LIST OF TASKS =
a. From the article about Zack and the social media policy, quote every sentence that contains the word "policy", in order of appearance.
b. Explain in one or two sentences why, according to the article about Zack and the social media policy, he showed the clip to a couple of workmates but shared it with no one else.

TEXT SHOWN =
──────────
We all do not laugh at the same things and what one person finds funny another one may find offensive.
With mobile phones always to hand being caught on camera in an embarrassing situation is always a risk.
In recent years the Castle Associates employee support centre has had to deal with a growing number of calls from employees who have fallen foul of an employer’s social media policy.
Such a policy will usually make clear what an employer considers to be unacceptable use of social media platforms. Breaching such a policy can trigger a disciplinary investigation.
When one of office worker Zack’s colleagues was filmed falling over during a night out after having had too much to drink, the clip was shared around work.
A couple of weeks later a video was shared with Zack on social media. It featured the girlfriend of a colleague being mocked in a video clip that was filmed at a distance and without her knowledge.
The person filming the video was commentating on the footage and making fun of the colour of the female’s tan and what she was wearing.
Zack thought the clip was funny and he showed it to a couple of workmates. Crucially he did not share the clip with anyone else, because he did not think it was appropriate to do so.
Zack’s colleague, who was the woman’s boyfriend, later got to hear about the clip. He confronted Zack and the pair got involved in a heated row, and had to be told to calm down.
A couple days later Zack was accused by his bosses of bullying and breaching the company’s social media policy. He admitted viewing and showing colleagues the video which he thought was funny, but denied circulating it.
──────────
SUPPLIED INFORMATION =
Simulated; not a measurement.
{"formula": "TiAl", "space_group": "P4/mmm", "property": "relaxed structure and ground state", "method": {"name": "r²SCANh", "program": "dft", "in_general": "The crystal is relaxed with density functional theory in a plane-wave PAW code, using r²SCANh, a hybrid of r²SCAN with a tenth of exact exchange, with spin. DFT starts from a learned potential's guess (PET-MAD or PET-OMat) where that lies near the starting structure, and from the starting structure too where the guess goes far. A few collinear magnetic orders are tried wherever a moment survives, and the relaxation keeps the starting symmetry unless such an order lowers it. All this is at 0 K, for perfectly ordered crystals, without zero-point energy, spin–orbit coupling, a Hubbard U or long-range dispersion forces. Here r²SCAN relaxes each crystal first and searches its magnetic orders. r²SCANh then relaxes it again on a coarser k-mesh, and its energy is corrected to the usual mesh by the change that r²SCAN shows between the two. That leaves an error of about 2 meV per atom in an insulator, and up to 20 in a metal. Where both functionals give a crystal no moments and a gap of over 0.15 eV, and r²SCAN shows that the coarser mesh displaces its structure, that is corrected in the same way.", "caveats": ["In a magnetic alloy or element, r²SCANh has several states of the d orbitals, and one of lower symmetry may lie below this one. In our tests in HSE06 one did in four of eight such metals, by 0.04 to 0.21 eV per atom."]}, "notes": ["In a magnetic alloy or element, r²SCANh has several states of the d orbitals, and one of lower symmetry may lie below this one. In our tests in HSE06 one did in four of eight such metals, by 0.04 to 0.21 eV per atom.", "r²SCANh began from r²SCAN's result, and ran on a coarser k-mesh. Its energy is corrected to the usual mesh by the change that r²SCAN shows between the two, which in a metal leaves it uncertain by 5 to 20 meV per atom."], "structure": {"cell": {"a": 2.813, "c": 4.105}, "sites": [["Ti", "1a", 0, 0, 0], ["Al", "1d", 0.5, 0.5, 0.5]], "relaxed_in": "r²SCANh", "starting_structure": "a calculated one from the Materials Project", "before_relaxation": {"space_group": "P4/mmm", "cell": {"a": 2.811, "c": 4.066}, "sites": [["Ti", "1a", 0, 0, 0], ["Al", "1d", 0.5, 0.5, 0.5]]}}, "values": {"volume_Å3_per_atom": 16.24, "density_g_per_cm3": 3.83, "band_gap_eV": 0.0, "magnetic_order": "antiferromagnetic", "net_spin_moment_μB_per_formula_unit": 0.0, "largest_atomic_spin_moment_μB": 1.01}, "notes_on_the_results": {"notes": ["Relaxed TiAl: space group P4/mmm, 2 atoms in the primitive cell, 16.24 Å³ per atom, 3.83 g/cm³", "Neighbours: Ti has 4 Ti at 2.81 Å and 8 Al at 2.86 Å [cuboctahedron]. Al has 4 Al at 2.81 Å and 8 Ti at 2.86 Å [cuboctahedron].", "Formation energy: −0.500 eV per atom, from hcp Ti (space group P6_3/mmc) and fcc Al (space group Fm-3m).", "Magnetism: undecided, since the lowest states are too close to rank with confidence. The results here are for one of them, which is antiferromagnetic, with no net moment. That doubt is from r²SCAN's search. Spins are opposed in all of the Ti–Ti pairs at 2.81 Å and in none at 3.98 Å. The spins form alternating (111) layers, 1.8 Å apart. The moments within atomic spheres, whose radii are about 0.4 of each atom's shortest bond and so grow with it, are Ti ±1.01 μB. This order is the lowest that a search in r²SCAN found from eight collinear starts. In r²SCAN itself, the best order with opposed spins lies 1.1 meV per Ti below parallel spins.", "r²SCAN had relaxed the crystal to 16.09 Å³ per atom.", "Band gap (r²SCANh): none, so it is a metal."]}, "run_times": {"this_calculation": ["r²SCAN single point, 15 runs: from 3 s (2 atoms, 256 k-points, spin-polarised) to 17 s (4 atoms, 864 k-points, spin-polarised, light settings) on 4 vCPUs, summing to 2.0 min.", "r²SCAN relaxation, 4 runs (2 atoms): from 9 s (6,358 k-points, 4 steps) to 29 s (6,400 k-points, 6 steps) on 4 vCPUs (Intel Xeon), summing to 59 s.", "r²SCAN relaxation (4 atoms, 3,200 k-points, spin-polarised, 5 steps): 13 s on 16 vCPUs (Intel Xeon).", "r²SCANh single point, 3 runs: from 44 s (2 atoms, 1,728 k-points) to 3.0 min (4 atoms, 864 k-points, spin-polarised) on 16 vCPUs (AMD EPYC), summing to 6.4 min.", "r²SCANh relaxation (4 atoms, 864 k-points, spin-polarised, 4 steps): 8.4 min on 16 vCPUs (Intel Xeon).", "Together these used 4.2 vCPU-hours."]}}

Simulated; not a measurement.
{"formula": "Nb3Se5Cl7", "space_group": "P2_1/m", "property": "relaxed structure and ground state", "method": {"name": "PBE", "program": "VASP 6.6.1", "in_general": "The crystal is relaxed with density functional theory in VASP, a plane-wave PAW code, using PBE, a GGA functional, with spin. DFT starts from a learned potential's guess (PET-MAD or PET-OMat) where that lies near the starting structure, and from the starting structure too where the guess goes far. A few collinear magnetic orders are tried wherever a moment survives, and the relaxation keeps the starting symmetry unless such an order lowers it. All this is at 0 K, for perfectly ordered crystals, without zero-point energy, spin–orbit coupling, a Hubbard U or long-range dispersion forces. VASP gives the energies, forces and stresses, and our own optimiser moves the atoms and the cell, with the stress corrected for the finite cutoff."}, "caution": "Some of these results are doubtful; see the notes after them.", "structure": {"cell": {"a": 9.131, "b": 12.645, "c": 8.575, "beta": 106.37}, "sites": [["Nb", "2e", 0.1045, 0.25, 0.0795], ["Nb", "4f", 0.4707, 0.1102, 0.443], ["Se", "2e", 0.0554, 0.25, 0.8028], ["Se", "4f", 0.2544, 0.5318, 0.4262], ["Se", "4f", 0.3796, 0.028, 0.6838], ["Cl", "2e", 0.2527, 0.25, 0.423], ["Cl", "2e", 0.5739, 0.25, 0.6702], ["Cl", "2e", 0.6129, 0.25, 0.3247], ["Cl", "4f", 0.0488, 0.6162, 0.8681], ["Cl", "4f", 0.32, 0.1156, 0.1305]], "relaxed_in": "PBE", "starting_structure": "a measured one from the Crystallography Open Database", "before_relaxation": {"space_group": "P2_1/m", "cell": {"a": 7.599, "b": 12.675, "c": 8.051, "beta": 106.27}, "sites": [["Nb", "2e", 0.0939, 0.25, 0.0223], ["Nb", "4f", 0.4767, 0.11, 0.4392], ["Se", "2e", 0.0697, 0.25, 0.7369], ["Se", "4f", 0.213, 0.5303, 0.3756], ["Se", "4f", 0.315, 0.0265, 0.657], ["Cl", "2e", 0.2108, 0.25, 0.375], ["Cl", "2e", 0.5545, 0.25, 0.6819], ["Cl", "2e", 0.6762, 0.25, 0.3532], ["Cl", "4f", 0.1094, 0.6164, 0.9596], ["Cl", "4f", 0.354, 0.1182, 0.0983]]}}, "values": {"volume_Å3_per_atom": 31.66, "density_g_per_cm3": 3.22, "formation_energy_eV_per_atom": -1.037, "band_gap_eV": 1.08, "least_direct_gap_eV": 1.08, "magnetic_order": "none"}, "measured": ["Measured at an unlisted temperature: a = 7.599 Å, b = 12.675 Å, c = 8.051 Å and β = 106.27° (Rijnsdorp and Jellinek, Journal of Solid State Chemistry 28, 149, 1979; COD 1525157). The relaxed volume is 27.6% larger. In the measured cell, the relaxed fractional coordinates put the farthest atom 0.75 Å from its measured place."], "notes_on_the_results": {"notes": ["Relaxed Nb₃Se₅Cl₇: space group P2_1/m, 30 atoms in the primitive cell, 31.66 Å³ per atom, 3.22 g/cm³", "Neighbours: Nb1 has 1 Se at 2.29 Å and 5 Cl (2 at 2.32, 2 at 2.54 and 1 at 2.87 Å) [NbSeCl₅ octahedron, uneven bonds, angles 73 to 104°]. Nb2 has 4 Cl at 2.57 to 2.65 Å, 4 Se (1 at 2.63, 2 at 2.64 and 1 at 2.65 Å) and 1 Nb at 2.95 Å. Se1 has 1 Nb at 2.29 Å. Se2 and Se3 have 1 Se at 2.31 Å and 2 Nb at 2.63 to 2.65 Å. Cl1 has 3 Nb (2 at 2.63 and 1 at 2.87 Å). Cl2, Cl3 and Cl5 have 2 Nb at 2.54 to 2.65 Å (86 to 110° apart). Cl4 has 1 Nb at 2.32 Å.", "The strongest bonds, judged by their lengths, form chains, and the shortest contact between those is Cl–Cl at 3.96 Å.", "DFT ends in this structure from a learned potential's guess, which lay near the starting structure.", "Formation energy: −1.037 eV per atom, from bcc Nb (space group Im-3m), trigonal Se (space group P3_121) and Cl₂ molecules.", "Magnetism: no moments. No lower state came from starting with parallel or opposed spins.", "Band gap (PBE): 1.08 eV, direct, at the zone-boundary point k = (0.5, 0, −0.5). The conduction bands are as low at Γ, to within 0.01 eV. Here k is in the reciprocal axes of the conventional cell."], "on_the_method": {"caveats": ["Its layers, chains or molecules are all but unbound in this functional, so its volume probably depends on where the relaxation stopped."]}}, "run_times": {"this_calculation": ["VASP, PBE single point, 3 runs (30 atoms, light settings): from 60 s (6 k-points) to 3.9 min (6 k-points, spin-polarised) on 32 vCPUs, summing to 8.7 min.", "The learned potential PET-OMat, finite-difference Hessian to precondition DFT's relaxation, 3 runs (30 atoms): 10 to 15 s each on 4 vCPUs (Intel Xeon), summing to 37 s.", "VASP, PBE relaxation, 3 runs (30 atoms): from 5.7 min (6 k-points, 3 steps) to 30 min (8 k-points, 16 steps) on 32 vCPUs, summing to 45 min.", "VASP, PBE single point with band energies (30 atoms, 12 k-points, bands at 104 k-points): 18 min on 32 vCPUs (AMD EPYC).", "Together these used 38 vCPU-hours."]}}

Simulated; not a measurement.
{"formula": "Sc0.733Ca0.267S", "space_group": "Fm-3m", "property": "random alloy", "of": {"alloy": "Sc1-xCaxS", "x": 0.267}, "method": {"name": "r²SCAN on a special quasirandom cell of 60 atoms, at 0 K and without the entropy of mixing", "program": "The DFT code, and icet 4.0 for the arrangement", "known_error": "We have no test on such alloys, and in our tests on eight alloys of two metals, the mixing energy missed the measured or fitted one by 17 meV per atom on average, and by 48 in Cu–Au."}, "notes": ["Sc and Ca differ by an odd number of valence electrons. The cell has no spin and no defect to compensate that, where a real alloy may trap or compensate its carriers.", "Neither end member was found to have moments, and the cell was calculated without spin.", "The distances are means over each shared site's 6 nearest atoms.", "The formation energy is relative to fcc Ca, hcp Sc (ferromagnetic in r²SCAN, unlike the real metal; the moments lower that metal by about 40 meV per Sc atom) and orthorhombic S₈."], "values": {"mixing_energy_meV_per_atom": 39.1, "interaction_parameter_eV_per_shared_site": 0.4, "formation_energy_eV_per_atom": -2.163, "density_g_per_cm3": 3.33, "volume_Å3_per_atom": 18.87, "volume_above_vegards_law_percent": -0.8, "mean_nearest_neighbour_distances_Å": {"Sc–S": 2.64, "Ca–S": 2.73}}, "structure": {"cell": {"a": 5.325}, "sites": [[{"Sc": 0.733, "Ca": 0.267}, "4a", 0, 0, 0], ["S", "4b", 0.5, 0.5, 0.5]], "relaxed_in": "r²SCAN", "starting_structure": "one between the relaxed ScS and CaS, both begun in the structure of ScS, which is a calculated one from the Materials Project"}, "ground_state": {"method": "r²SCAN", "program": "dft", "energy_above_hull_meV_per_atom": 51}, "notes_on_the_results": {"notes": ["The cell has no gap in r²SCAN, so HSE06 wasn't run.", "Among measured and predicted phases the hull is of ScS (P6_3/mmc) and CaS (Fm-3m), and lies 12 meV per atom below the end members in this structure, from which the mixing energy is taken.", "The mixing energy takes the end members on the cell's own k-points, and would be 38.9 meV per atom with them on their usual meshes. In our tests on small cells of metals, the k-points left errors of up to 4 meV per atom in the mixing energy.", "The structure is the supercell's average, in ScS's symmetry, and the atoms lie up to 0.16 Å from its sites. A learned potential took the relaxation's first steps, and DFT finished it."]}, "run_times": {"this_property": ["r²SCAN single point, 4 runs (2 atoms): from 3 s (12×12×12 k-mesh, spin-polarised, light settings) to 4 s (6×6×6 k-mesh, spin-polarised) on 4 vCPUs (AMD EPYC), summing to 13 s.", "r²SCAN relaxation, 2 runs (2 atoms, 4 steps): 4 s (14×14×14 k-mesh) and 5 s (18×18×18 k-mesh) on 4 vCPUs (AMD EPYC).", "r²SCAN single point with band energies (2 atoms, 11×11×11 k-mesh, bands at 199 k-points): 4 s on 4 vCPUs (AMD EPYC).", "The learned potential PET-MAD, first guess at the structure, which DFT may not use (2 atoms): 18 s on 4 vCPUs (AMD EPYC).", "r²SCAN single point, 5 runs (2 atoms): from 3 s (9×9×9 k-mesh) to 12 s (2,880 k-points) on 4 vCPUs (AMD EPYC), summing to 36 s.", "r²SCAN single point (60 atoms, 96 k-points): 3.0 min on 16 vCPUs (AMD EPYC).", "r²SCAN relaxation, 3 runs (2 atoms): from 5 s (5×5×5 k-mesh, 2 steps) to 6 s (6×6×6 k-mesh, 5 steps) on 4 vCPUs (AMD EPYC), summing to 17 s.", "r²SCAN relaxation (60 atoms, 48 k-points, 4 steps): 2.3 min on 16 vCPUs (AMD EPYC).", "r²SCAN single point with band energies, 2 runs (2 atoms, 6×6×6 k-mesh): 3 s (bands at 52 k-points) and 4 s (bands at 5 k-points) on 4 vCPUs (AMD EPYC).", "The learned potential PET-MAD, relaxations of the shaken end members, with the choice of their supercell (60 atoms): 23 s on 4 vCPUs (Intel Xeon).", "icet and the learned potential PET-MAD, search for a special quasirandom structure, and its relaxation to start DFT from (60 atoms): 24 s on 4 vCPUs (Intel Xeon).", "Together these used 94 vCPU-minutes.", "Its runs, timed or not, include those on its pure end members."]}}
──────────
SOLUTIONS =
a.
- "In recent years the Castle Associates employee support centre has had to deal with a growing number of calls from employees who have fallen foul of an employer’s social media policy."
- "Such a policy will usually make clear what an employer considers to be unacceptable use of social media platforms."
- "Breaching such a policy can trigger a disciplinary investigation."
- "A couple days later Zack was accused by his bosses of bullying and breaching the company’s social media policy."

b. Zack showed the clip to a couple of workmates because he thought it was funny. He did not share it with anyone else because he did not think it was appropriate to do so.